Equally compelling are three floor-based stained glass sculptures reminiscent of wishing wells, along with mesmerizing kaleidoscopes that spark the imagination. Viewers can peer into their softly illuminated interiors, childlike portals that open onto other dimensions through an unexpected shift in perspective.
The idea of the maze is central here as well, suspending disbelief and transforming these works into diorama-like worlds contained within a structure. The series draws inspiration from A Little Fable, Franz Kafka’s 1920s absurdist tale of a cat and mouse trapped in a shrinking space. As Edey notes, the act of bending and compressing oneself to channel vision downward plays into her interest in shifting orientation and disorientation. Within these wells, knots, loops and orbs reappear in mesmeric stained glass, illuminated from below.

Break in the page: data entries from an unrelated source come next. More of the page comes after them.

Machine-learning estimates for possibly hypothetical materials.

[ML-r2SCAN+U and HSE06] FeSnBr2F2 [P4/m]: ε∞ = 3.9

According to ML-hybrid DFT (HSE06), ZnRh3Ti2 (space group P-3m1) has an estimated energy band gap of 0.00 eV.
At the ML-hybrid DFT (HSE06) level, K4PHBr6O2 (space group Cmc2_1) shows an estimated energy band gap of 4.35 eV.
According to ML-hybrid DFT (HSE06), Sn8Mn8ZnAg7S32 (space group Fmm2) has an estimated energy band gap of 0.00 eV.
At the ML-GW (G0W0@r2SCAN) level, MgCu2SiSeO3 (space group Cm) shows an estimated energy band gap of 2.13 eV.
According to ML-HSEsol, GaZn24Sr7PSe31 (space group R3m) has an estimated energy band gap of 1.91 eV.
According to ML-hybrid DFT (HSE06), GaCa2AsO6 (space group P2_1/c) has an estimated energy band gap of 3.81 eV.
According to ML-hybrid DFT (HSE06), Eu2F2BrCl (space group P4mm) has an estimated energy band gap of 3.40 eV.
According to ML-hybrid DFT (HSE06), FeRh12Ir3 (space group P4/mmm) has an estimated energy band gap of 0.00 eV.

1. CoKGe amorphous alloy (atomic ratio Co:K:Ge = 83:13:4): ML-r2SCAN (remark: a learned potential made the glass) formation energy 0.20 eV/atom
2. amorphous Al47Zr32Hf21 oxide: ML-r²SCAN+rVV10 (remark: a learned potential made the glass) formation energy -3.48 eV/atom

## ScPdAgGe2 (001) [P4/nmm, no. 129]
ML-r²SCAN results
surface energy: 0.98 J/m2

## Nb2C (011) (Pnma)/Bi2Al4O9 (001) (Pbam)
ML-r2SCAN+rVV10 results
remark: this method failed a lab check
work of separation: 2.62 J/m²

## Pb0.5Sr0.5SnO3/BiScO3 heterojunction on a (001) CaSnO3 substrate
an ML model of a dielectric-dependent hybrid with spin–orbit coupling results
remark: this method failed a lab check
hole barrier from the first layer into the second: -0.31 eV

## Ta3Pt on amorphous ZrO2
ML-r²SCAN results
remark: a learned potential made the glass; this method failed a lab check
effective work function: 3.97 eV

## La0.5Bi0.5Ga0.5Sc0.5O3/CaSnO3 on NdGaO3(001)
an ML model of a dielectric-dependent hybrid with spin–orbit coupling results
remark: this method failed a lab check
hole barrier from the first layer into the second: 1.67 eV

## Mn3Zr4 [C2/m], (11-2) surface
ML-r²SCAN results
surface energy: 1.71 J/m2

## Ag9PtPd2 [P4/mmm, no. 123]
ML-r²SCAN results
energy of formation: -0.04 eV/atom

## melt-quenched amorphous silicon aluminum titanium oxide (Si0.84Al0.1Ti0.06O1.95)
ML-r²SCAN results
remark: a learned potential made the glass
estimated gap with tail states: 3.64 eV

## Ta4GeIrO14 [Pccn]
ML-r²SCAN results
hole mass: 4.7 m_e

## NbP (101) (I4_1md)/Te (10-10) (P3_121) stack
ML-r2SCAN+rVV10 with HSE06 band edges results
remark: this method failed a lab check
electron barrier: 0.37 eV

## VSr/a-HfSiO4 interface
ML-r²SCAN results
remark: a learned potential made the glass
unrelaxed work of separation: 2.46 J/m²

## amorphous Hf51La29Sc20 oxynitride with 81% N
ML-r2SCAN with HSE06's shift results
remark: a learned potential made the glass; this method failed a lab check
estimated Tauc gap: 2.81 eV

## melt-quenched amorphous SiBON (30.3 at.% Si, 12.4 at.% B, 13.8 at.% O and 43.6 at.% N)
ML-r2SCAN+rVV10 results
remark: a learned potential made the glass
density: 2.72 g/cm³

## In0.625Ga0.375As0.875Sb0.125/Al0.5625Ga0.4375As0.375Sb0.625 on Hg0.25Mg0.75Se(001)
ML-HSE06 with spin–orbit coupling results
remark: this method failed a lab check
hole barrier from the first layer into the second: -0.07 eV

## Gd3Si5/ZnO (000-1) stack
ML-r2SCAN with HSE06 band edges results
remark: this method failed a lab check; 4f levels left out
electron barrier: -0.20 eV

## CdRbCsSiTe4 (010) [I222, no. 23]
ML-r2SCAN+rVV10 results
surface energy: 0.26 J/m2

## amorphous Si23N39H14C24 at 2.728 g/cm³
ML-r2SCAN+rVV10 results
remark: a learned potential made the glass
formation energy: -0.53 eV/atom

## BiRuWO6 [Pmmm]
ML-r2SCAN+U results
bulk modulus: 191 GPa

## Pd2In2Mg4YBa3 (01-15) [P3m1, no. 156]
ML-r²SCAN results
work function: 2.91 eV

## silicon ditelluride [I2_13, no. 199], H interstitial
an ML model of the study of a defect (r2SCAN+rVV10, against HSE06's band edges) results
remark: further charges may be stable
defect's formation energy in mid-gap, under the growth that favours it: 1.52 eV

## AgAlS2O8 [R-3, no. 148]
ML-r2SCAN+U results
estimated band gap: 4.75 eV

## ErMoO4Br [P-1], (001) surface
ML-r2SCAN+U results
remark: 4f levels left out
ionization energy: 7.86 eV

## Ir7Si [Fm-3m], neutral Si vacancy, Si-rich
ML-r²SCAN results
defect formation energy: 2.31 eV

## strontium tellurate [C2/c, no. 15], neutral missing Te atom, Te-rich
ML-r²SCAN results
defect formation energy: 8.90 eV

{"compound": "Co3Zn2Zr2Mg2Tm4", "space_group": "P4/mmm, #123", "method": "ML-DFT (r2SCAN)", "states at Fermi level [per eV per atom]": 0.600}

“It’s about creating something you can enter: self-contained worlds that still relate to our own,” Edey acknowledges. At its core, she says, it is about the sensation of crossing a threshold into another space, accessing a different state of mind and returning to reality changed by it. “That’s the experience I crave. If that feeling can be passed on through the work, that feels like the magic of it.”
Ultimately, Edey’s practice stands as both a response to and a refusal of the growing disconnection from the material and physical world. It offers a slow, tactile and meditative mode of reentry—one that is more sensorially and emotionally reattuned, in which meaning is rediscovered through embodied experience.